The hysterical reaction to Mitt Romney’s naming of Paul Ryan has been nothing short of comedic for those of us who bother with such trifles; every one of the usual suspects from the loons at MSNBC to the more mainstream hacks like Brian Williams and Diane Sawyer have that deer-in-the-headlights panicked expression as they intone their admonitions in that most ominous mock seriousness. At the same time Tea Partiers, fiscal conservatives and capitalists of every stripe cheer the advent of one so full of straight talk and that all important (and mostly absent from post-modern politics) BS repellent, the facts. But there is more to it than the moment, the message, or the star power of the young man. The pick of Ryan is a critically important lens into the very soul of the guy who did it.
Newsweek, that moribund, barely breathing organ of the American Left, made reference—on the cover, no less—to some kind of “wimp factor” that they would have us believe dogs the presumptive nominee. Hogwash. And to demonstrate the efficacy of that epithet, witness the naming of a buff, incisive, forthright, handsome, quick-witted nice guy. Wimps fear competition, they cannot brook threatening strength and they most certainly panic at the specter of one who might successfully vie for attention on a common stage. But as Kevin Williamson points out this week in National Review (“Like a Boss,” page 16), Romney is in every sense of the term an alpha male. Who else chooses a hunk whose pastimes include body building and bow hunting, as well as the architect of the first common sense look at the federal deficit in modern times, as his running mate? Only a man who is absolutely comfortable in his own skin, knows himself and his own character, and more, only a man who not only enjoys strong company but one who, as leader, demands it.
While it is clearly too early to start drawing parallels, the last guy to hold the big boy chair with that kind of self-confidence and clarity was Ronald Reagan, a man known his whole life for his principled independence, strength of character and moral resolve.
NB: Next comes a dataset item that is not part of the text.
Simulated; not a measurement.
{"formula": "LiCuNpO4", "space_group": "Imma", "property": "electric field gradients and quadrupole couplings", "method": {"name": "r²SCAN+U (U = 1 eV on Np)", "program": "dft", "known_error": "In our tests on 74 crystals, none a known magnet or with a U, 83 quadrupole couplings lay typically 10% from the measured ones, but small ones can be far off, and in four salts with nearly degenerate d orbitals Fe's Mössbauer splittings were mostly 1.6 to 3 times too large."}, "notes": ["The gradients are for atoms at rest. Vzz is the tensor's principal value of largest size. A coupling is the size of eQVzz/h, for the isotope's tabulated quadrupole moment Q (Stone, IAEA, INDC(NDS)-0833, 2021). A site's number counts its element's sites in the structure's order.", "Spin–orbit coupling is left out, which can move the gradients at and beside Np. In our tests it moved some heavy elements' by next to nothing, and Bi's in Bi₂Se₃ by over half.", "The gradients are those of the magnetic state, whose order, uneven filling of the orbitals or slight distortion can give a site a gradient or an asymmetry that the structure's symmetry forbids. Where it makes a site's atoms differ, the largest is given. An NQR line leaves out the hyperfine field of that order, which would split it.", "The remaining notes are on the crystal's structure and ground state.", "r²SCAN binds monovalent Cu in oxides too weakly against divalent Cu and the metal, by about 0.1 eV for each Cu atom in our test against measurement. So it makes Cu₂O unstable against CuO and Cu, though the real one is stable.", "The ground state's moments on neptunium are the spins alone, without the orbital moments that spin–orbit coupling brings. The real moments on neptunium, and their order, may be quite different, or they may vanish.", "r²SCAN+U can choose the wrong magnetic order, or give one to a crystal that really has none."], "caution": "Some of these results are doubtful; see the notes after them.", "values": {"sites": {"Li": {"Vzz_1e21_V_per_m2": 0.09, "asymmetry": 0.84, "isotope": "7Li", "quadrupole_coupling_size_MHz": 0.087, "highest_NQR_line_MHz": 0.049}, "Cu": {"Vzz_1e21_V_per_m2": -8.41, "asymmetry": 0.06, "Vzz_axis": "towards a neighbouring O", "isotope": "63Cu", "quadrupole_coupling_size_MHz": 44.8, "highest_NQR_line_MHz": 22.4}, "Np": {"Vzz_1e21_V_per_m2": null}, "O1": {"Vzz_1e21_V_per_m2": 2.78, "asymmetry": 0.04, "isotope": "17O", "quadrupole_coupling_size_MHz": 1.72, "highest_NQR_line_MHz": 0.517}, "O2": {"Vzz_1e21_V_per_m2": -0.73, "asymmetry": 0.41, "isotope": "17O", "quadrupole_coupling_size_MHz": 0.452, "highest_NQR_line_MHz": 0.132}}}, "structure": {"cell": {"a": 6.174, "b": 7.25, "c": 7.982}, "sites": [["Li", "4e", 0, 0.25, 0.6114], ["Cu", "4c", 0.25, 0.25, 0.25], ["Np", "4a", 0, 0, 0], ["O", "8h", 0, 0.0377, 0.7714], ["O", "8i", 0.2212, 0.25, 0.0196]], "relaxed_in": "r²SCAN+U (U = 1 eV on Np)", "starting_structure": "a calculated one from the Alexandria database"}, "ground_state": {"method": "r²SCAN+U", "program": "dft", "energy_above_hull_meV_per_atom": 145, "magnetic_order": "ferromagnetic", "kind_of_order_is_decided_in_this_method": false}, "notes_on_the_results": {"notes": ["In 10²¹ V/m², Vzz comes out as −82.6 (asymmetry 0.32) at Np. That isn't given as a value, since the f shell may be partly filled, and this calculation can't be relied on for which of its orbitals are filled.", "Among the atoms of Cu, Vzz lies along 2 different directions.", "By Löwdin's projections, Cu's d orbitals hold 9.62 electrons, and dxy + dx²−y² − (dxz + dyz)/2 − dz² is +0.26, with z along the axis of Vzz. These counts move charge from anions to cations, so they compare only between sites with like neighbours, and to about 0.03 electron. A positive imbalance makes Vzz more positive, but uneven p orbitals, which aren't counted, often outweigh it.", "At Li, O1 and O2, a coarser mesh of k-points may change the gradient by up to a quarter, or by 0.04 × 10²¹ V/m² where it is small.", "Where the asymmetry is near 1, Vzz's sign and axis say little.", "The remaining notes are on the crystal's structure and ground state.", "The magnetic order is undecided, since the lowest states are too close to rank with confidence.", "The electrons with a U may settle in several states, and this is the lowest that a search found in this cell.", "The crystal comes out as a metal with its U, which suits insulators: a U favours moments, and an order of charges or orbitals that would open a gap can be missed.", "Spin–orbit coupling takes the ground state's density of states at the Fermi level from 0.04 to 0.14 per eV per atom."]}, "run_times": {"this_property": ["r²SCAN+U single point with electric field gradients, 2 runs (14 atoms, spin-polarised): 67 s (8×8×8 k-mesh) and 85 s (1,152 k-points) on 16 vCPUs (Intel Xeon).", "r²SCAN+U single point (14 atoms, 8×8×8 k-mesh, spin-polarised): 40 s on 16 vCPUs (Intel Xeon).", "Together these used 51 vCPU-minutes."]}}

The Ryan pick tells us more about the man than just his tastes in strong people; it is a window into his brand of leadership, his desire to put success before self, and his fundamental requirement that those around him be powerful and competent in their own right. Just imagine a cabinet full of the likes of Paul Ryan; finally we could look on them around that big table without having to fight off images of the bar scene in Star Wars. No kooks or wacked out pseudo-intellectuals, no bomb-throwing left-over hippies, and no more tax cheats in the very epicenter of the seat of Western power. Instead, if we can glean anything from Mitt’s choice of Ryan, it is that the man will seek, discover, choose and then empower the best people he can find. He did it at Bain Capital, where he not only got rich but enriched those around him and routinely saved the jobs of—thereby enriching—thousands of people whose employers were foundering. Ryan is matinee eye candy for the ladies, alpha male carnivore for the guys, and the big dog who is striking fear and dread in the squishy hearts of the world of post-modern liberals everywhere. But if you like Paul, thank the guy who made him famous, the text book non-wimp, Mitt Romney—leader, wealth producer, and advocate of excellence. He will win.